I got catfished but for some reason I felt too mean calling her out on it because she was a nice person, just not my type, and she had obviously used another woman's photos. Other than that she seemed very kind and I didn't want to hurt her feelings.

So we still went to my place where eventually during a movie after some hints she finally just asked me, "Do you want to have sex now?" Again I felt bad, so I made up this lie about how I really wanted to, but I was a devout Christian and it was a war inside me. I got her a soda and we finished watching Captain America.

At the end of it she asked me if I was gay and I said no, then she kinda rolled her eyes while we said goodbye.
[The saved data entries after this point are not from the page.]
Within ML-r2SCAN meta-GGA, a (110)-oriented surface of rubidium copper zinc sulfide RbCuZn$_{14}$S$_{16}$ in #121 is found to have an ionization energy of 5.4 eV. Within ML-r2SCAN+rVV10 with HSE06 band edges, a Mg antisite on the Cd site in magnesium cadmium sulfide MgCd$_2$S$_3$ in #44 (optimal growth conditions for forming the defect) (remark: further charges may be stable) is found to have an E$_{form}$ (E$_F$ at midgap) of 0.0 eV. K(110) on ZnF2(100) (rutile structure) was studied in ML-r2SCAN+rVV10 (remark: this method failed a lab check), where its work of interfacial separation per unit area equals 0.9 J m-2. tetragonal PbTiO$_3$(210) covered by tetragonal MgSiAs$_2$(101) was studied in ML-r2SCAN+rVV10 with HSE06 band edges, where its valence band discontinuity ΔE$_v$ (positive if higher in the film) equals 1.6 eV.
Sr2Cu2HfAs5 (C2/m, No. 12) / ML-r²SCAN / DFT+SOC formation energy -0.82 eV atom⁻¹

{"formula": "Mn4Te5Zn(11-20) slab", "sg": "R3m", "xc": "ML-r2SCAN+rVV10", "ionization energy [eV]": 5.5}
{"formula": "BiSe3Te(100) slab", "sg": "P-1", "xc": "ML-r2SCAN+rVV10", "ionization energy [eV]": 5.2}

Approximate values from a learned model for known or invented materials (not first-principles results).

With ML-r2SCAN+rVV10, we obtain for Pb3Si10Te10S3 [R3, No. 146] a modulus of rigidity of 18 GPa.

Calculations on Sm3Tl2O2 [R-3m, No. 166] with ML-PBEsol + spin-orbit coupling yield a ρ(300 K) of 52 μΩ·cm.

Calculations on Tl3P3H9C9N8O8 [P-1, No. 2] with ML-HSE06 yield a predicted E_gap of 4.3 eV.

Calculations on ScAu2In2 [P-3m1, No. 164] with ML-r²SCAN yield a ρ(300 K) of 15 μΩ·cm.

With an ML model of a dielectric-dependent hybrid + spin-orbit coupling, we obtain for β-In0.25Ga1.75O3/β-Al0.75In0.5Ga0.75O3 on β-Al0.5Ga1.5O3(010) (remark: this method failed a lab check) an electron barrier from the first layer into the second layer of 0.2 eV.

With ML-r²SCAN, we obtain for DyScOSe2 [P4/nmm] a hole effective mass of 0.8 m0.

Calculations on Cd(0001) on Li2O(111) (antifluorite structure) with ML-r2SCAN+rVV10 with HSE06 band edges yield a ΦBn of 4.7 eV.

Calculations on a film of crystalline HfTiN2 on ZrO2, with 2 O/nm² at the interface with ML-r²SCAN (remark: a learned potential made the glass; this method failed a lab check) yield an effective work function (EWF) of 3.9 eV.

With an ML model of a dielectric-dependent hybrid + spin-orbit coupling, we obtain for a β-Ga1.25Al0.75O3/β-In0.5Al0.5GaO3 heterostructure on β-AlGaO3(010) (remark: this method failed a lab check) an electron barrier from the first layer into the second layer of -1.0 eV.

Calculations on Fe3CoC [Cmcm] with ML-r²SCAN yield a heat of formation of 0.1 eV/atom.

Calculations on LaAu6In2 [Immm] with ML-r²SCAN yield a predicted E_gap of 0.0 eV.

With ML-r2SCAN+rVV10 with HSE06 band edges, we obtain for Cl on the S site in HfP2S6 [Fdd2, No. 43] (in the growth that favours it most) (remark: further charges may be stable) a midgap formation energy of 1.2 eV.

Calculations on MgZrBi(001) surface [P4/nmm, No. 129] with an ML model of the study of adsorption in HSE06 (starting from r2SCAN's structures) yield an energy of adsorption of CO from the Heyd–Scuseria–Ernzerhof (HSE06) functional of -0.4 eV.

With ML-PBEsol, we obtain for Zr3Ni4 [Cmcm, No. 63] a B0 of 161 GPa.

With ML-r²SCAN, we obtain for TiV4O12 [C2, No. 5] (at 300 K) an isotopically pure κph of 1.5 W m-1 K-1.

Calculations on the (0001) surface of Zn2IrAl [P-3m1] with ML-RPBE yield a ΔE_CH3* (RPBE) of 0.9 eV.

Calculations on Pb3HfO8 [P2/c, No. 13] with ML-r²SCAN yield a hole effective mass of 2.9 m0.

Calculations on MgZrIrIn [F-43m, No. 216] with ML-r²SCAN yield a modulus of rigidity of 53 GPa.

With an ML model of a dielectric-dependent hybrid + spin-orbit coupling, we obtain for a β-Ga1.75In0.25O3/β-Al0.75In0.5Ga0.75O3 heterostructure on β-Al0.5In0.25Ga1.25O3(−201) (remark: this method failed a lab check) a hole barrier from the first layer into the second layer of -0.1 eV.

With ML-DD-RSH-CAM with spin-orbit coupling, we obtain for Mg2IrO4 [P-62m, No. 189] a predicted E_gap of 1.9 eV.

With ML-r2SCAN+rVV10 with HSE06 band edges, we obtain for B on the Ge site in germanium disulfide [I41/acd, No. 142] (in the growth that favours it most) (remark: further charges may be stable) a midgap formation energy of 0.7 eV.

Calculations on C on P's site in CdGaPS [R3m] with ML-HSE06 (remark: further charges may be stable) yield an acceptor ionization energy (0/-) of 0.1 eV.

With ML-r2SCAN and r2SCAN+rVV10, we obtain for Cs3CaGe4Te3S9 [P63] a high-frequency relative permittivity of 4.9.

Calculations on a neutral O-site vacancy in Ac4Ni3O10 [P222, No. 16] (O-rich) with ML-r2SCAN+U yield a defect formation enthalpy ΔHf of 1.8 eV.

With ML-r²SCAN, we obtain for Y2NbZn18W3 [Fmmm, No. 69] a heat of formation of -0.1 eV/atom.

With ML-r2SCAN+rVV10, we obtain for SnTeS [P-1, No. 2] (remark: without LO-TO splitting) an ω_max(Γ) of 320 cm⁻¹.

With ML-r²SCAN, we obtain for LaAu2GeSi [I4mm, No. 107] a Drude plasma frequency of 4.9 eV.

With ML-HSE06, we obtain for Si5H2W2O15 [P-3, No. 147] a high-frequency relative permittivity of 2.8.

With ML-HSE06 + spin-orbit coupling, we obtain for GaAs0.875P0.125/GaAs on InP(001) (remark: this method failed a lab check) a hole barrier from the first layer into the second layer of 0.0 eV.

Calculations on Sr2PbO3 [Immm] with ML-r²SCAN yield a CBM effective mass of 0.4 m0.

Calculations on interstitial H in InSb [P63mc] with ML-r2SCAN+rVV10 with HSE06 band edges (remark: further charges may be stable) yield a donor level (+/0) above Ev of 0.3 eV.

Calculations on dilute-limit As incorporation in iridium [Fm-3m, No. 225] with ML-r²SCAN yield an impurity solution energy relative to its pure element of 1.6 eV.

Values estimated by a neural network for known or invented materials (not calculations).

Cs2Zn2NiB2PSe7 in C2221 | ML-r²SCAN+rVV10, without spin-orbit coupling, over all directions | electron effective mass m* 2.9 m_e
RaIn2O4 (radium indium oxide) in P21/c | ML-r2SCAN | electron effective mass m* 0.247 m_e
NaLiAg2At2I2 in P21/c | ML-r²SCAN+rVV10 | electron effective mass m* 0.266 m_e
C6H18Cl2N2O2Zn in P-1 | ML-r²SCAN+rVV10 | electron effective mass m* 1.06 m_e
K7TaO6 in Cm | ML-r2SCAN | electron effective mass m* 0.56 m_e
CsRu2Cl6 (cesium ruthenium chloride) in C2/m | ML-r²SCAN+rVV10 | electron effective mass m* 16.6 m_e
C10H8Cl8Zn in Cmm2 | ML-r²SCAN+rVV10 | electron effective mass m* 3.7 m_e
C4H3Cu3N2 in P-1 | ML-r²SCAN+rVV10 | electron effective mass m* 1.40 m_e
YAgF4 in I41md | ML-r2SCAN | electron effective mass m* 0.63 m_e
CaZnCdAsP in P3m1 | ML-r²SCAN+rVV10 | electron effective mass m* 0.231 m_e
FrNa3Cu2F10 (francium sodium copper fluoride) in P21 | ML-r2SCAN | electron effective mass m* 14.5 m_e
C20H10F2I2O2 in P-1 | ML-r²SCAN+rVV10 | electron effective mass m* 4.4 m_e
K3DySi2O7 in P63/mcm | ML-r2SCAN | electron effective mass m* 0.56 m_e
SrO3 (strontium oxide) in P-421m | ML-r2SCAN | electron effective mass m* 1.39 m_e
BiBRh2S6 in P21/m | ML-r2SCAN | electron effective mass m* 0.93 m_e
K2(HCO3)F·H2O in P21/m | ML-r2SCAN | electron effective mass m* 0.62 m_e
| crystal | space group | system | method | remark | result |
|---|---|---|---|---|---|
| NaCa3Mn4HSi8O23 | P1 | neutral Si vacancy defect, Si-rich conditions | ML-r²SCAN+U | - | E_form 3.88 eV |
| Na6Pu3Cr6InS19 | Pna21 | - | ML-DFT (r2SCAN) | - | bulk modulus B_0 58 GPa |
| a-TaHfZrOx (Ta:Hf:Zr = 66:25:9) | - | - | ML-r²SCAN+rVV10 | a learned potential made the glass | Young's modulus 106 GPa |
| AlInAs2(112) [P-4m2] [zincblende (110)] on HfS3(001) [P21/m] | - | - | ML-r²SCAN+rVV10 with HSE06 band edges | - | valence band lineup (AlInAs2 measured from HfS3) 1.29 eV |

compound & symmetry & system & method & VBM depth below vacuum [eV] \\
\hline
C13H14N4O4 & P-1 & (100) surface, from the bulk band edges & ML-HSE & 5.91 \\
LaHf2F11(100) surface & Ibam & from the bulk band edges & ML-r²SCAN & 10.60 \\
Tl (0001)/GaN (10−10) stack; ML-r2SCAN+rVV10 (remark: this method failed a lab check); interfacial cleavage energy: 0.95 J/m^2
Ti (0001)/TiN (001) stack; ML-r2SCAN+rVV10 (remark: this method failed a lab check); interfacial cleavage energy: 3.37 J/m^2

Surrogate-model predictions for known or invented materials

According to ML-DFT (r2SCAN), amorphous SiO2/HfO2 with an oxide layer of 50% C and 50% Ta (remark: a learned potential made the glass; this method failed a lab check; the HfO2 is largely crystalline) has a threshold voltage shift of -0.405 V.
{"compound": "monoclinic Ca3Al2P4", "space_group": "C2/c", "system": "Ge replacing P (GeP)", "method": "ML-DFT-HSE06", "remark": "further charges may be stable", "(0/-1) CTL above the VBM [eV]": 0.6}
{"compound": "triclinic Ca2Al2Si2SnN7", "space_group": "P-1", "method": "ML-DFT-r2SCAN", "shear modulus G [GPa]": 81}
{"compound": "monoclinic Tm3Al7C2N2O16", "space_group": "C2/c", "method": "ML-r2SCANh", "remark": "without LO-TO splitting", "ω_max(Γ) [cm^-1]": 1733}
{"compound": "tetragonal YbHf9Ti6B5As9", "space_group": "P4/nmm", "method": "ML-DFT-r2SCAN", "incompressibility [GPa]": 147}
{"compound": "(10-2)-oriented monoclinic potassium hexachlorotellurate surface", "method": "ML-r2SCAN+rVV10", "surface energy [J m-2]": 0.2}
{"compound": "(111)-oriented orthorhombic Ho2Ni2Bi surface", "space_group": "Cmmm", "method": "ML-DFT-r2SCAN", "WF [eV]": 3.7}
{"compound": "BaTiO3/Sr0.5Ca0.5ZrO3 on LaGaO3(001)", "method": "an ML model of a dielectric-dependent hybrid with spin–orbit coupling", "remark": "this method failed a lab check", "VBO (BaTiO3 − Sr0.5Ca0.5ZrO3) [eV]": 0.8}
{"compound": "a-Zn29Si6Se29S36", "method": "ML-r2SCAN+rVV10", "remark": "a learned potential made the glass", "mass per unit volume [g/cm³]": 3.6}
{"compound": "triclinic PaTa2B3O12", "space_group": "P-1", "method": "ML-DFT-HSE06", "estimated bandgap energy [eV]": 4.6}
{"compound": "monoclinic Mg2CdSe3", "space_group": "Cc", "system": "Ge replacing Se (GeSe)", "method": "ML-r2SCAN+rVV10 with HSE06 band edges", "remark": "further charges may be stable", "(0/-1) CTL above the VBM [eV]": 2.0}
{"compound": "tetragonal PrBi2O4I", "space_group": "P4/mmm", "method": "ML-DFT-r2SCAN", "remark": "without LO-TO splitting", "ω_max(Γ) [cm^-1]": 508}
{"compound": "monoclinic Ca3TiO5", "space_group": "P2_1", "method": "ML-DFT-HSE06", "estimated bandgap energy [eV]": 4.7}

Kamehwik

Date ended there and then.

I went on a date with a guy who not only felt that I was emasculating him because I won't let him pay for my meal and drinks. It was a first date and I believe in splitting the bill on the first date so that no one feels they owe the other. He kept demanding that I let him pay and I kept saying it's fine when he blurted out "just let me pay damn it. How the heck else am I gonna get lucky tonight?"

Date ended there and then. I don't sleep with people of the first date either. It made my school year awkward though because we shared a lot of classes but for the most part I avoided him. Lark1987

Mr. Complex. 

Mr Complex, ugh. It was seriously like he was a crappy movie stereotype come to life.

He made a couple of snarky comments about me wearing heels on the date even though I wasn't. We were the same height (5'7") and I guess imaginary heels was the only way his mind could grapple with the concept. When we got to the restaurant, I opened my door to exit the vehicle and he began screaming at me for "making him look like less of a man" by not letting him open my door for me. A LOT of the dinner conversation was about how women don't appreciate "a male provider" "anymore".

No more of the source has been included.